Once again, the National Defense Authorization Act is used as a Trojan horse to unload a dangerous threat on America. This time it is offered up in an amendment sponsored by Representative Thornberry from Texas and its called Dissemination of Information Abroad. This bill has also been referred to the House Committee on Foreign Affairs as a separate bill titled HR 5736, The Smith-Mundt Modernization Act of 2012. This bill will overturn a prohibition that has been in place since 1948 and make it possible for the US Government to fund the dissemination of propaganda to influence American citizens.
Immediately, the question comes up, why should we care? Isn’t domestic propaganda something that this administration has been engaging since 2008? Would any of us disagree that the mainstream media is a tool of this administration? Read on and see just why there should be national outrage over this bill.
Woodrow Wilson established the Committee on Public Information through an executive order with the purpose of influencing American public opinion toward supporting the US involvement in World War I. The man appointed to be the chairman over this committee was George Creel, a well renowned investigative journalist and editor of the Rocky Mountain News.
In 1942, FDR established the United States Office of War Information by executive order to “truthfully inform” the American people about the government’s efforts in World War II. FDR appointed Elmer Davis, a well-known CBS News analyst, as director of OWI. Davis’ job was to coordinate information from the military and mobilize public support of the war. OWI was to create an avenue for the government to develop and disseminate the information that they believed people needed to know about the war.

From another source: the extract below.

DFT results

Within HSE06, trigonal Ga$_{4}$N$_{3}$As (P3m1) ([1$\bar{1}$00] axis strained uniaxially by +1.5%) is found to have a calculated band gap of 0.00 eV. Within PBEsol+D3, monoclinic K$_{4}$AuHCl$_{2}$ (P2/m) is found to have a calculated band gap of 2.50 eV. rock-salt YN (+0.5% biaxial strain parallel to (001)) was studied in PBEsol, where its energy relative to the unstrained cell equals 0.860 meV/atom and its mean in-plane stress, positive in tension equals 1.899 GPa. tetragonal CdSe (I4/m) was studied in PBEsol+D3, where its calculated band gap equals 0.89 eV. When CdSe (hexagonal, P63mc) is measured, the band gap is 1.7 eV. cubic Ba$_{2}$CaH$_{6}$ (Fm$\bar{3}$m) was studied in r²SCAN+D3(BJ), where its mean electron effective mass equals 0.42 m_e. Within LDA, YNbN2 (R-3m) is found to have a density of states within about 0.2 eV of the Fermi level of 0.376 states/eV per atom, a mean Fermi velocity of 5.369 10⁵ m/s, a Drude plasma energy (mean over directions) of 5.425 eV, a Drude plasma energy (in the basal plane) of 5.904 eV, a Drude plasma energy (along c) of 4.312 eV and a resistivity times mean free path, ρλ (mean over directions) of 10.51 10⁻¹⁶ Ω m². AgF (P63/mmc) was studied in PET-OMAD-S (machine-learned potential) (remark: without LO-TO splitting), where its highest zone-center phonon frequency equals 332 cm-1. Within LDA, hexagonal CdTe ([0001] axis strained uniaxially by -1%) is found to have an energy relative to the unstrained cell of 0.861 meV/atom and a uniaxial stress, positive in tension of -0.590 GPa. Within HSE06, cubic ordered BaZr$_{0.5}$Ti$_{0.5}$O$_{3}$ (Fm$\bar{3}$m) ([111] axis strained uniaxially by -0.75%) is found to have a calculated smallest direct gap of 3.843 eV. rhombohedral ordered CdS$_{0.5}$Se$_{0.25}$Te$_{0.25}$ (R3m) was studied in r2SCAN (remark: without LO-TO splitting), where its highest zone-center phonon frequency equals 287 cm-1. Within r2SCAN, rhombohedral RbSbF$_{6}$ (R$\bar{3}$) is found to have a calculated band gap of 6.61 eV. Within r2SCAN, orthorhombic Pb$_{2}$CdS$_{3}$ (Immm) (+4.5% biaxial (001) strain at constant perpendicular cell length) is found to have an energy relative to the unstrained cell of 39.97 meV/atom and a mean in-plane stress, positive in tension of 5.250 GPa. Within LDA, hexagonal CrAl$_{5}$ (P6$_{3}$22) (with the lattice vectors of MoAl$_{5}$) is found to have a density of states within about 0.4 eV of the Fermi level of 0.319 states/eV per atom. Within PET-OMAD-S+D3(BJ) (machine-learned potential), Sr3V2O8 (R-3m) (-3.6% biaxial strain in the (0001) plane, other dimensions held) is found to have an energy relative to the unstrained cell of 22.27 meV/atom and a mean in-plane stress, positive in tension of -8.083 GPa. orthorhombic ordered Mg$_{0.25}$Cd$_{0.75}$Se$_{0.25}$Te$_{0.75}$ (Pmm2) (uniaxial strain ∥ [010]: +2%, transverse dimensions constant) was studied in PBEsol (remark: without LO-TO splitting), where its highest zone-center phonon frequency equals 256 cm-1. Within PBEsol, Ta4Mo3 (R-3m) is found to have a calculated band gap of 0.00 eV. BaSrAuSb (F-43m) was studied in WC, where its mean electron effective mass equals 0.15 m_e. Within PBEsol, Heusler ScCo$_{2}$Sn (-1.5% biaxial strain parallel to (001)) (remark: without LO-TO splitting) is found to have a highest zone-center phonon frequency of 278 cm-1. Within HSE06, orthorhombic RuGe (Pnma) is found to have a volume of 14.5 Å³/atom. Within MACE-MPA-0 (machine-learned potential), tetragonal MgAg$_{2}$SnTe$_{4}$ (I$\bar{4}$) is found to have a volume of 34.6 Å³/atom. tetragonal HfPdNi$_{2}$Ge$_{2}$ (P4mm) (+2% biaxial strain parallel to (001)) was studied in HSE06, where its density of states within about 0.2 eV of the Fermi level equals 0.624 states/eV per atom. Within PBEsol, tetragonal LuMo$_{2}$Si$_{2}$ (I4/mmm) is found to have a density of states within about 0.2 eV of the Fermi level of 0.823 states/eV per atom. Within Stillinger-Weber (force field), rhombohedral Cd$_{3}$HgZn$_{3}$Se$_{7}$ (R3m) is found to have a lowest optical phonon at the zone centre (negative if imaginary) of 25.36 cm⁻¹. Within HISS, TiMg (P4/nmm) (remark: doubtful) is found to have a density of states within about 0.2 eV of the Fermi level of 0.408 states/eV per atom and a mean Fermi velocity of 3.516 10⁵ m/s.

“Our job at home is to give the American people the fullest possible understanding of what this war is about …not only to tell the American people how the war is going, but where it is going and where it came from.” Elmer Davis. AP/Wide World
In 1946 Rep. Sol Bloom (D-NY) introduced a bill that would grant the Secretary of State the power to give monetary, service, or property grants to nonprofit public and private corporations to prepare and disseminate informational materials. Although this act was intended to disseminate information abroad, there were no limitations to keep it from being used upon the American people and opposition began to form. After having lived through two regimes of government propaganda and having seen the effects of such government propaganda machines as Joseph Goebbels’ Ministry of Public Enlightenment and Propaganda, Congress decided this was not something they wanted to engage in.